Americans at War in Afghanistan, Iraq, Libya…and (For a Long Time Already) Yemen

Friday, June 10, 2011
Ali Abdullah Saleh and George W, Bsh (photo: White House)
Americans are continuing to be killed in Afghanistan and Iraq, and members of Congress are debating whether the U.S. should continue bombing in Libya. But in the meantime, pretty much out of the glare of the media, U.S. forces have been fighting in a theater of war where anti-American terrorists have really been operating…the nation of Yemen, south of Saudi Arabia.
 
With Yemen’s longtime dictator, Ali Abdullah Saleh, in exile after being badly wounded by rebel shelling, the central government teetering on the verge of collapse and Muslim militants threatening to take over at least part of the country, the United States has stepped up its military operations in Yemen, conducting airstrikes under the command of Special Operations troops.
 
State Department cables released by WikiLeaks revealed the Obama administration’s attempts to cover up U.S. air strikes targeting al-Qaeda elements inside Yemen.
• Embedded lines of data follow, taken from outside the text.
Calculated properties

compound & space group & case & functional & average DOS within approximately ±0.4 eV of the Fermi level [states/eV per atom] & relative energy vs. P2/m ordering [meV per atom] \\
\hline
Y4AsSb2Se & Imma & Imma order with 46% unlike pairs & PBEsol & 0.267 & -0.025 \\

Y3Pt [Pnma] was studied in HISS, where its theoretical electronic band gap equals 0.00 eV.
The (110) face of ordered Hf$_{0.5}$Zr$_{2.5}$In$_{2}$ [P4/mmm, #123] (6.6 Å slab) was studied in hybrid DFT (HSE06), where its theoretical electronic band gap equals 0.00 eV.
The (110) face of MgAg$_{2}$TeSe$_{4}$ [Imma, #74] (5.6 Å slab) was studied in DFT (r2SCAN), where its theoretical electronic band gap equals 0.60 eV.
A sheet of Sn2SSe3 [Pmn21] (1 layer) was studied in rev-vdW-DF2, where its theoretical electronic band gap equals 0.72 eV.
A (10-10) film of Ca2Ag (about 7 Å thick) was studied in hybrid DFT (HSE06), where its theoretical electronic band gap equals 0.00 eV.
DyNi2Ge2 [I4/mmm] was studied in HSE12, where its theoretical electronic band gap equals 0.00 eV.
Within DFT (r2SCAN), NaIn$_{2}$I$_{3}$ (sodium indium iodide) [Immm, #71] is found to have a theoretical electronic band gap of 1.85 eV.
Within hybrid DFT (HSE06), a film with its surfaces parallel to the (100) planes of intermetallic TaWAu (thickness t ≈ 8 Å) is found to have a theoretical electronic band gap of 0.00 eV.
Within DFT (r2SCAN), Sn3PbSe2Te2 [Fmm2] is found to have a theoretical electronic band gap of 0.00 eV.
ordered LaSe$_{1.5}$S$_{0.5}$ [Imm2, #44] was studied in sX-LDA, where its theoretical electronic band gap equals 1.56 eV.
The (100) face of intermetallic RuNi$_{4}$Al$_{5}$ [C2/m, #12] (5.9 Å slab) was studied in hybrid DFT (HSE06), where its theoretical electronic band gap equals 0.00 eV.
Within r2SCAN+rVV10, Sc$_{2}$Fe$_{2}$CSn$_{2}$ [C2/m, #12] is found to have a theoretical electronic band gap of 0.00 eV.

r2SCAN, without spin-orbit coupling, averaged at 300 K, over all directions run on Sn12Ge11TeO48 (space group P2/m, #10) finished: average hole effective mass = 2.76 mₑ
r2SCAN+rVV10, without spin-orbit coupling, averaged at 300 K, over all directions run on K2Ba3Hf2O5ClF5 (space group P4mm, #99) finished: average hole effective mass = 1.83 mₑ
r2SCAN, without spin-orbit coupling, averaged at 300 K, over all directions run on Cu18MnIn9Ga7HfO36 (space group P3m1) finished: average hole effective mass = 18.16 mₑ
r2SCAN+rVV10, averaged at 300 K run on InAsO4 (space group P2/c, #13) finished: average hole effective mass = 5.03 mₑ
r2SCAN+rVV10, without spin-orbit coupling, averaged at 300 K, over all directions run on InVF3 (space group Pm-3m, #221) finished: average hole effective mass = 31.68 mₑ
r2SCAN+rVV10, averaged at 300 K run on Cd(OH)Cl (space group P-3m1, #164) finished: average hole effective mass = 2.09 mₑ
r2SCAN+rVV10, without spin-orbit coupling, averaged at 300 K, over all directions run on K4Bi2Si2O7(CO3)2 (space group R-3m, #166) finished: average hole effective mass = 3.15 mₑ
r2SCAN+rVV10, averaged at 300 K run on InGeAsO6 (space group P321, #150) finished: average hole effective mass = 6.20 mₑ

The Shockley partial with its Burgers vector at 30° to the dislocation line in AlP (aluminum monophosphide) (F-43m) (Burgers vector 1/6⟨112⟩, line along ⟨110⟩, glide plane (111), core structure: glide set, with its core atoms paired along the line, dipole array with cores 19 Å apart) was studied in r²SCAN (remark: not checked against measurements), where its shortest Al–P bond in the Al dislocation core equals 2.32 angstrom, its length of the most extended aluminum–phosphorus bond at the aluminum core equals 2.46 angstrom and its d(Al-Al) at the Al core equals 2.59 angstrom.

First-principles data

Ta2WN3 [P31m] by GGA-PBEsol (remark: doubtful: the cell's symmetry or starting geometry may have kept it from a lower structure) => density of states within about 0.4 eV of the Fermi level 0.511 states/eV per atom
Sc3CoAu2 [P4/mmm], neutral scandium-on-cobalt antisite defect, 24-atom simulation cell by HISS => density of states within about 0.4 eV of the Fermi level 0.424 states/eV per atom, spin polarisation near the Fermi level -1.41 %, net spin moment of the cell 1.716 μB, largest spin moment on one atom 1.725 μB
V2RhGa [I4/mmm], In substituting for Ga, 1 in 8 by GGA-PBEsol => density of states within about 0.4 eV of the Fermi level 0.782 states/eV per atom
NbAgGa2 [P4/mmm], Zn substituting for Ga, 1 in 16 by HSE06 => density of states within about 0.4 eV of the Fermi level 0.228 states/eV per atom
Sc2Zr6SO [Fm-3m] by r²SCAN => density of states within about 0.4 eV of the Fermi level 0.693 states/eV per atom, shear modulus (Hill average) 59.15 GPa, Young's modulus (Hill average) 151.3 GPa, energy of mixing from ScZr3O and ScZr3S in the Pm-3m structure -60.74 meV/atom, Poisson's ratio (Hill average) 0.279, longitudinal speed of sound in a polycrystal 5.968 km/s
BaSc4Al5 [P4/mmm] by HSEsol => density of states within about 0.4 eV of the Fermi level 0.447 states/eV per atom
CaMg11Pd [P-1] by AM05 => density of states within about 0.4 eV of the Fermi level 0.497 states/eV per atom
MgCuSnS4 [Imma], substitutional antimony on the magnesium site, 1 out of 4 by GGA-PBEsol => density of states within about 0.4 eV of the Fermi level 0.404 states/eV per atom
NbMo3Se4Te4 [P3m1], substitutional chromium on the molybdenum site (next to 6 Se), 1 out of 9 by rVV10 => density of states within about 0.4 eV of the Fermi level 0.392 states/eV per atom, largest spin moment on one atom 1.290 μB
La7BiSb2N2 [I4/mmm] by r²SCAN => density of states within about 0.4 eV of the Fermi level 0.771 states/eV per atom
La2Rh3AuGa4 [P-4m2] by r2SCAN+SOC => density of states within about 0.4 eV of the Fermi level 0.705 states/eV per atom
ScCu9In2 [C2/m], neutral Cu vacancy (site 3 of 3), 36-atom cell by r2SCAN+rVV10+SOC => density of states within about 0.4 eV of the Fermi level 0.465 states/eV per atom
Sc2IrInO8 [Cmmm] by MVS => density of states within about 0.4 eV of the Fermi level 0.361 states/eV per atom
BaCaPt2Ga2 [P-3m1], neutral calcium-on-gallium antisite defect, 24-atom simulation cell by OFR2 => density of states within about 0.4 eV of the Fermi level 0.586 states/eV per atom
Cr2GaC MAX phase, substitutional zirconium on the gallium site, 1 out of 8 by r²SCAN => density of states within about 0.4 eV of the Fermi level 0.768 states/eV per atom
WSi [P4/nmm], As substituting for Si, 1 in 16 by OFR2 => density of states within about 0.4 eV of the Fermi level 0.296 states/eV per atom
Ruddlesden–Popper Sr3Ti2O7 (space group I4/mmm), -1.6% uniaxial strain along [110] by LAK -> orientationally averaged effective hole mass (harmonic average) 1.453 mₑ
natrite (disodium carbonate), uniaxial strain ε = +2% along [001] by mBJ (remark: doubtful) -> orientationally averaged effective hole mass (harmonic average) 4.118 mₑ
LiScAs₂O₇ (space group C2, monoclinic), uniaxial strain ε = -2.4% along [100] by DFT-PBEsol (remark: doubtful) -> orientationally averaged effective hole mass (harmonic average) 1.671 mₑ
Pb₃ZrTi₂O₉ (space group Pm, monoclinic) by DFT-PBE (remark: doubtful) -> orientationally averaged effective hole mass (harmonic average) 0.498 mₑ
ScIn2GaO6 (space group R3), +1.5% biaxial strain in the (0001) plane by DFT-PBE -> orientationally averaged effective hole mass (harmonic average) 1.742 mₑ
GeSi₃O₈ (space group P3, trigonal), at p = 1.5 GPa by DFT-PBEsol -> orientationally averaged effective hole mass (harmonic average) 1.918 mₑ
Ga₂Al₂PAs₃ (space group P4̄m2, tetragonal), +0.5% isotropic strain within the (001) plane by optB88-vdW -> orientationally averaged effective hole mass (harmonic average) 0.184 mₑ
Sc₅In₂GaN₈ (space group Cm, monoclinic), uniaxial strain ∥ [100]: +1.5%, transverse dimensions constant by DFT-PBEsol -> orientationally averaged effective hole mass (harmonic average) 0.729 mₑ, E_strain 2.950 meV/atom, stress along the uniaxial loading direction (positive for tension) 5.833 GPa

An American communiqué from January 2010 showed Saleh reassuring U.S. General David Petraeus that his government would “continue saying the bombs are ours, not yours.”
 
The recent American attacks have sought to support Yemeni soldiers fighting militants linked to al-Qaeda in the southern part of the country. One airstrike last week killed Abu Ali al-Harithi, a midlevel Qaeda operative, several other militant suspects and four civilians.
 
Prior to that assault, U.S. drones fired missiles aimed at Anwar al-Awlaki, the American-born cleric who’s been on an American “hit list” for more than a year. Awlaki is alleged to have encouraged Nidal Hassan, who killed 13 people at Fort Hood in Texas on November 5, 2009, and Umar Abdulmutallab, who tried to blow up a Northwest flight to Detroit on Christmas Day 2009. Awlaki survived the attack.
 
Leading the stepped up operations in Yemen is the Joint Special Operations Command, with assistance from the CIA.
 
Last year, the U.S. conducted several airstrikes in Yemen, but then called them off after it was discovered that poor intelligence had resulted in failed missions and civilian deaths.